EXERCISE:
According to the position feed promotion page, which environment variable selects the authority for positions?

*** EXERCISE TEXT

Position Feed Promotion
Design & phased cutover — promoting the order-gateway's EP3-fed position cache to the authoritative margin source, then retiring the risk-engine's initial-margin compute.
§0Principles
Neither feed is trustworthy alone, so a clean tape diff is the gate
The Redis risk-snapshot lags under fast fills; the OG cache can mishandle EP3 edge cases — and a position EP3 never delivered is invisible to the feed entirely (get_position returns 0 for absent). So we promote on evidence, not faith: both feeds are recorded to position tapes and diffed off-line (compare_position_tapes.py). The independent second witness is what earns the flip.
The rollout is reversible config — until exactly one door
Authority is selected by ORDER_GATEWAY_POSITIONS_SOURCE (risk-engine default ↔ ep3): the mechanism lands with zero behavior change and the flip is an env-var roll, undone in seconds. Every step is reversible except one — the risk-engine dropping its IM compute (#2062, which folded in the former #2063), which deletes the second witness for good. Note that #2062 now lands the publish-stop and the compute-drop together, so there is no longer a reversible publish-stop intermediate: merging #2062 is crossing the door.
The soak is the only safety margin for the one-way step
Once #2062 lands there is no independent cross-check left, and no technical fix recovers it. The single real judgment call is how long to soak ep3 in prod before crossing — that soak time is the safety margin traded away with the second witness. As of this snapshot prod has not flipped to ep3 yet (demo has), so that soak clock has not even started.
§1Progress / Tracker
Live snapshot — phase status and the bar below are computed from GitHub PR state at build time (2026-06-10). 6/10 phases done · 60%.
1Shadow position cache + position tapesdone›
Order-gateway subscribes directly to the EP3 position stream and computes IM locally in shadow mode, logging divergence against the Redis path. Both feeds are recorded to disk with daily rotation, and a Python script diffs them off-line. This is the apparatus the whole cutover is gated on.
- #1196 O1 — order-gateway listens to EP3 position updates (shadow cache + tapes)
- #1455 auto-rotate and prune position tapes daily at 5 PM ET
- #1619
compare_position_tapes.pyoff-line tape diff - #2303 log each source's signed position in the divergence warn + label the counter
position_mismatch(A-3605) - #2347 divergence warn attribution — equity, snapshot age, RE-published figures, per-symbol position-IM deltas — plus an avail-gap decision-flip warn (A-3621)

******
*** RAW DATA

level over the valence edge, missed our check: for 10 donors in oxides and GaN, HSE06's was always above the measured one, by a median of 0.24 eV, or 81%, and the meta-GGAs' by 0.23 to 0.29 eV. It had the right order in 39 of the 41 pairs of one lab's samples that differ by over 0.05 eV. The gap's narrowing by carriers missed our check: for Si in β-Ga₂O₃ and Zn in GaAs, HSE06 gave only about 13% of that inferred from measurements, and the meta-GGAs about 5%. That check is provisional, as some of its most dilute cells are still running. In our tests on F in ZnO and Al in Si, a cutoff of 620 eV with finer grids moved the meta-GGAs' change of gap, Fermi level and mass by at most 1%. For Al in Si, a finer k-mesh moved HSE06's by 3%, 1% and under 1%. The array's shape matters. For 147 dopants in two shapes of cell, scaled to one concentration, r²SCAN's change of gap differed by a median of 0.012 eV (28% of it), and for one in ten by over 0.04 eV, or more than its own size. Between two shapes of cell, for 120 donors and acceptors in r²SCAN, the dopant's effect on the Fermi level differed by a median of 0.006 eV (2% of its depth), and for one in ten by over 0.04 eV (9%). Its effect on the mass differed by under 4% of the mass for nine in ten.", "HSE06, a screened hybrid": {"k_mesh": "3×3×3, through Γ", "spin": "It was run without spin.", "outcome": "Each dopant gives 1 free electron to the host's conduction band, or 3.1×10²¹ cm⁻³.", "undoped_gap_eV": 2.996, "gap_change_eV": -0.085, "conduction_edge": {"shift_eV": -0.232, "weight_kept_percent": 95, "on_the_dopant_percent": 2.4}, "valence_edge": {"shift_eV": -0.148, "weight_kept_percent": 94, "on_the_dopant_percent": 0.7}, "free_electrons": {"with_the_dopant": {"fermi_level_above_the_conduction_edge_eV": 2.042, "fermi_level_above_the_valence_edge_eV": 4.953, "absorption_edge's_rise_eV": 1.964, "optical_mass_in_electron_masses": 0.598, "unscreened_plasma_energy_eV": 2.66}, "undoped_in_a_uniform_background": {"gap_change_eV": -0.244, "fermi_level_above_the_conduction_edge_eV": 2.116, "absorption_edge's_rise_eV": 1.878, "optical_mass_in_electron_masses": 0.61, "unscreened_plasma_energy_eV": 2.63}, "undoped_with_rigid_bands": {"fermi_level_above_the_conduction_edge_eV": 2.006, "absorption_edge's_rise_eV": 2.012, "optical_mass_in_electron_masses": 0.637, "optical_mass_by_axis": {"across c": 0.532, "along c": 1.05}, "unscreened_plasma_energy_eV": 2.58, "states_at_the_fermi_level_per_eV_cm3": 3.2e+21}}, "band_at_the_fermi_surface": {"slope_over_the_undoped_band's": 1.06, "at_each_pair_of_k_points": [1.06, 1.06], "with_only_the_seven_nearest_put_down_to_the_array": 1.06, "with_the_array's_own_slowing": 1.02, "weight_kept_percent": 94, "on_the_dopant_percent": 2.0, "mostly_in_its_shell": "s", "on_the_replaced_atom_when_undoped_percent": 4.3}, "scattering_potential_for_electrons_eV_ang3": 62.0, "notes": ["The dopant's effect on the Fermi level's depth is uncertain, as another method's note shows."]}, "r²SCAN, a meta-GGA": {"k_mesh": "6×6×6, shifted off Γ", "spin": "It was run without spin.", "outcome": "Each dopant gives 1 free electron to the host's conduction band, or 3.1×10²¹ cm⁻³.", "undoped_gap_eV": 1.748, "gap_change_eV": 0.178, "conduction_edge": {"shift_eV": 0.033, "weight_kept_percent": 95, "on_the_dopant_percent": 2.4}, "valence_edge": {"shift_eV": -0.145, "weight_kept_percent": 95, "on_the_dopant_percent": 0.8}, "free_electrons": {"with_the_dopant": {"fermi_level_above_the_conduction_edge_eV": 1.917, "fermi_level_above_the_valence_edge_eV": 3.844, "absorption_edge's_rise_eV": 2.099, "optical_mass_in_electron_masses": 0.642, "unscreened_plasma_energy_eV": 2.57}, "undoped_in_a_uniform_background": {"gap_change_eV": -0.003, "fermi_level_above_the_conduction_edge_eV": 1.997, "absorption_edge's_rise_eV": 1.999, "optical_mass_in_electron_masses": 0.656, "unscreened_plasma_energy_eV": 2.54}, "undoped_with_rigid_bands": {"fermi_level_above_the_conduction_edge_eV": 1.979, "absorption_edge's_rise_eV": 1.984, "optical_mass_in_electron_masses": 0.659, "optical_mass_by_axis": {"across c": 0.561, "along c": 1.01}, "unscreened_plasma_energy_eV": 2.53, "states_at_the_fermi_level_per_eV_cm3": 3.4e+21}}, "band_at_the_fermi_surface": {"slope_over_the_undoped_band's": 1.03, "at_each_pair_of_k_points": [1.02, 1.03], "with_only_the_seven_nearest_put_down_to_the_array": 1.02, "with_the_array's_own_slowing": 0.98, "weight_kept_percent": 93, "on_the_dopant_percent": 1.9, "mostly_in_its_shell": "s", "on_the_replaced_atom_when_undoped_percent": 4.3}, "scattering_potential_for_electrons_eV_ang3": 58.0, "notes": ["The dopant's effect on the Fermi level's depth is uncertain. Against the uniform background it's -0.08 eV by the sampled k-points, but -0.12 eV by the two cells' own k-meshes, of a depth of 1.92 eV."]}, "TASK, a meta-GGA made for band gaps": {"k_mesh": "6×6×6, shifted off Γ", "spin": "It was run without spin.", "outcome": "Each dopant gives 1 free electron to the host's conduction band, or 3.1×10²¹ cm⁻³.", "undoped_gap_eV": 2.669, "gap_change_eV": 0.108, "conduction_edge": {"shift_eV": -0.059, "weight_kept_percent": 95, "on_the_dopant_percent": 2.3}, "valence_edge": {"shift_eV": -0.166, "weight_kept_percent": 95, "on_the_dopant_percent": 0.7}, "free_electrons": {"with_the_dopant": {"fermi_level_above_the_conduction_edge_eV": 1.86, "fermi_level_above_the_valence_edge_eV": 4.637, "absorption_edge's_rise_eV": 1.975, "optical_mass_in_electron_masses": 0.633, "unscreened_plasma_energy_eV": 2.58}, "undoped_in_a_uniform_background": {"gap_change_eV": -0.074, "fermi_level_above_the_conduction_edge_eV": 1.933, "absorption_edge's_rise_eV": 1.866, "optical_mass_in_electron_masses": 0.649, "unscreened_plasma_energy_eV": 2.55}, "undoped_with_rigid_bands": {"fermi_level_above_the_conduction_edge_eV": 1.899, "absorption_edge's_rise_eV": 1.906, "optical_mass_in_electron_masses": 0.655, "optical_mass_by_axis": {"across c": 0.549, "along c": 1.07}, "unscreened_plasma_energy_eV": 2.54, "states_at_the_fermi_level_per_eV_cm3": 3.3e+21}}, "band_at_the_fermi_surface": {"slope_over_the_undoped_band's": 1.03, "at_each_pair_of_k_points": [1.03, 1.04], "with_only_the_seven_nearest_put_down_to_the_array": 1.03, "with_the_array's_own_slowing": 0.98, "weight_kept_percent": 93, "on_the_dopant_percent": 1.9, "mostly_in_its_shell": "s", "on_the_replaced_atom_when_undoped_percent": 4.8}, "scattering_potential_for_electrons_eV_ang3": 64.0, "notes": ["The dopant's effect on the Fermi level's depth is uncertain. Against the uniform background it's -0.07 eV by the sampled k-points, but -0.11 eV by the two cells' own k-meshes, of a depth of 1.86 eV."]}, "LAK, a meta-GGA made for gaps and bonding": {"k_mesh": "6×6×6, shifted off Γ", "spin": "It was run without spin.", "outcome": "Each dopant gives 1 free electron to the host's conduction band, or 3.1×10²¹ cm⁻³.", "undoped_gap_eV": 1.981, "gap_change_eV": 0.209, "conduction_edge": {"shift_eV": 0.06, "weight_kept_percent": 95, "on_the_dopant_percent": 2.5}, "valence_edge": {"shift_eV": -0.149, "weight_kept_percent": 95, "on_the_dopant_percent": 0.7}, "free_electrons": {"with_the_dopant": {"fermi_level_above_the_conduction_edge_eV": 1.888, "fermi_level_above_the_valence_edge_eV": 4.078, "absorption_edge's_rise_eV": 2.105, "optical_mass_in_electron_masses": 0.633, "unscreened_plasma_energy_eV": 2.59}, "undoped_in_a_uniform_background": {"gap_change_eV": 0.034, "fermi_level_above_the_conduction_edge_eV": 1.961, "absorption_edge's_rise_eV": 2.003, "optical_mass_in_electron_masses": 0.644, "unscreened_plasma_energy_eV": 2.56}, "undoped_with_rigid_bands": {"fermi_level_above_the_conduction_edge_eV": 1.952, "absorption_edge's_rise_eV": 1.96, "optical_mass_in_electron_masses": 0.646, "optical_mass_by_axis": {"across c": 0.555, "along c": 0.96}, "unscreened_plasma_energy_eV": 2.56, "states_at_the_fermi_level_per_eV_cm3": 3.4e+21}}, "band_at_the_fermi_surface": {"slope_over_the_undoped_band's": 1.02, "at_each_pair_of_k_points": [1.02, 1.02], "with_only_the_seven_nearest_put_down_to_the_array": 1.01, "with_the_array's_own_slowing": 0.98, "weight_kept_percent": 94, "on_the_dopant_percent": 2.0, "mostly_in_its_shell": "s", "on_the_replaced_atom_when_undoped_percent": 4.5}, "scattering_potential_for_electrons_eV_ang3": 55.0, "notes": ["The dopant's effect on the Fermi level's depth is uncertain. Against the uniform background it's -0.07 eV by the sampled k-points, but -0.11 eV by the two cells' own k-meshes, of a depth of 1.89 eV."]}, "agreement": "The methods agree on the number of free carriers. At the undoped lattice the gap narrows in HSE06, and widens in r²SCAN, TASK and LAK. Against the rigid bands', the optical mass changes by no more than 8% in HSE06, r²SCAN, TASK and LAK."}, "repeat_in_a_second_code": {"method": "This case was drawn to be run in PBEsol in both VASP and Quantum ESPRESSO 7.5 (PseudoDojo's norm-conserving potentials, at 90 Ry), on the same structure and k-points. That tests the programs and potentials, and not the functional or our unfolding, since both take VASP's weights. Nor are these strains predictions, as the atoms aren't at rest in PBEsol.", "gap_change_eV": {"VASP": 0.179, "Quantum ESPRESSO": 0.18, "difference_percent": 1}, "conduction_band's_slope_over_the_undoped_one's": {"VASP": 1.029, "Quantum ESPRESSO": 1.028, "difference_percent": 0}, "scattering_potential_for_electrons_eV_ang3": {"VASP": 56, "Quantum ESPRESSO": 55, "difference_percent": -2}, "linear_strain_over_the_dopants'_density_ang3": {"VASP": 4.02, "Quantum ESPRESSO": 3.99, "difference_percent": -1}}, "run_times": ["PBEsol bands of the doped cell in Quantum ESPRESSO (28 atoms): 155 s on 32 vCPUs (Intel Xeon).", "PBEsol bands of the undoped cell in Quantum ESPRESSO (28 atoms): 108 s on 32 vCPUs (Intel Xeon)."]}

******

RESULT BELOW:
ORDER_GATEWAY_POSITIONS_SOURCE